Westmeath Bachelor Competition hosts Sarah Jane Foster and Shane Barkey with the 2022 Bachelor, Bryan Murphy. Photo: Gary McGivney

Bryan's accordion medley swings the crowd and the judges

That’s a hard act to follow, we often hear it said, and in the case of the Westmeath Bachelor 2022, Bryan Murphy, it was.

A born entertainer, is how the 25-year-old Kerryman described himself in the pre-event publicity, and he proved that with a brilliant performance on the stage at Mullingar Arts Centre on Sunday evening.

Bryan set the tone for what would be a great evening’s entertainment, in which there were far too many stars to mention them all. Chief among them, though, were the 13 contestants, the hosts Sarah Jane Foster and Shane Barkey (brilliant job) – and the crowd.
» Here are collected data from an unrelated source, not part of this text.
Calculated properties

| compound | space group | system | functional | result |
|---|---|---|---|---|
| copper gallium chloride CuGaCl<sub>4</sub> | I-4 | - | HSE06 | calculated smallest direct band-gap energy E<sub>g</sub>,dir 3.93 eV; crystal density 2.70 g/cm³; energy relative to the most stable decomposition products -46 meV per atom |
| W3TeSe5 | P-62m | - | r2SCAN+rVV10 | average volume per atom 21.6 A^3/atom |
| yttrium molybdenum oxide Y<sub>2</sub>MoO<sub>5</sub> | C2/m | - | HSE06 | calculated smallest direct band-gap energy E<sub>g</sub>,dir 1.27 eV; calculated band gap with SOC 1.23 eV |
| intermetallic Zr<sub>2</sub>Ru<sub>5</sub>Ga<sub>2</sub> | Cmcm | - | r²SCAN | G 85 GPa; Young's modulus of elasticity 226 GPa |
| thorium molybdenum oxide ThMo<sub>2</sub>O<sub>8</sub> | P2<sub>1</sub>/c | Ru interstitial (Ru<sub>i</sub>) | the study of a defect (r2SCAN, against HSE06's band edges) | ΔH<sub>f</sub> of the defect at E<sub>F</sub> = E<sub>VBM</sub> + E<sub>g</sub>/2 in its most favorable growth limit 1.45 eV; formation energy of interstitial Ru at mid-gap, referenced to elemental Ru 1.45 eV |
| radium tin oxide RaSn<sub>2</sub>O<sub>5</sub> | C2/c | - | HSE06 | ΔE<sub>f</sub> -1.97 eV atom⁻¹ |
| intermetallic LaBi | I4/mmm | - | optB86b-vdW | crystal density 6.91 g/cm³; energy relative to the most stable decomposition products 365 meV per atom; density of states at the Fermi level 0.09 per eV per atom |
| Ba<sub>32</sub>Y<sub>15</sub>CuO<sub>48</sub>F<sub>16</sub> | Cm | - | r²SCAN | crystal density 5.52 g/cm³; energy relative to the most stable decomposition products 11 meV per atom; cohesive energy (E<sub>coh</sub>) 5.92 eV atom⁻¹ |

The crowd were fantastic throughout. Dressed to the nines and clearly up for the craic, they were good humoured and fully engaged with the action on the stage, from start to finish. They cheered, they jeered (in jest), they laughed, they applauded, and they clearly enjoyed themselves.

The 2022 Bachelors, the hosts, the judges and event organisers at Mullingar Arts Centre on Sunday night. Photo by Gary McGivney

The crowd also earned the praise of the celebrity judges, Louis Walsh, Doireann Garrihy, Anne Doyle and Nathan Carter. They’re all experienced performers and no shy personalities, but they were shaded, just a bit, by the audience.

Those bachelors were brilliant too, and the 12 that followed the eventual winner, Bryan Murphy, had to bring their A games. Bryan was outstanding and a deserving winner. He was natural and at ease as the judges put their questions to him, and he lit up the auditorium when he got his accordion and played a medley of Mamma Mia, Hey Baby and Tell Me Ma. He was brilliant and the crowd loved him.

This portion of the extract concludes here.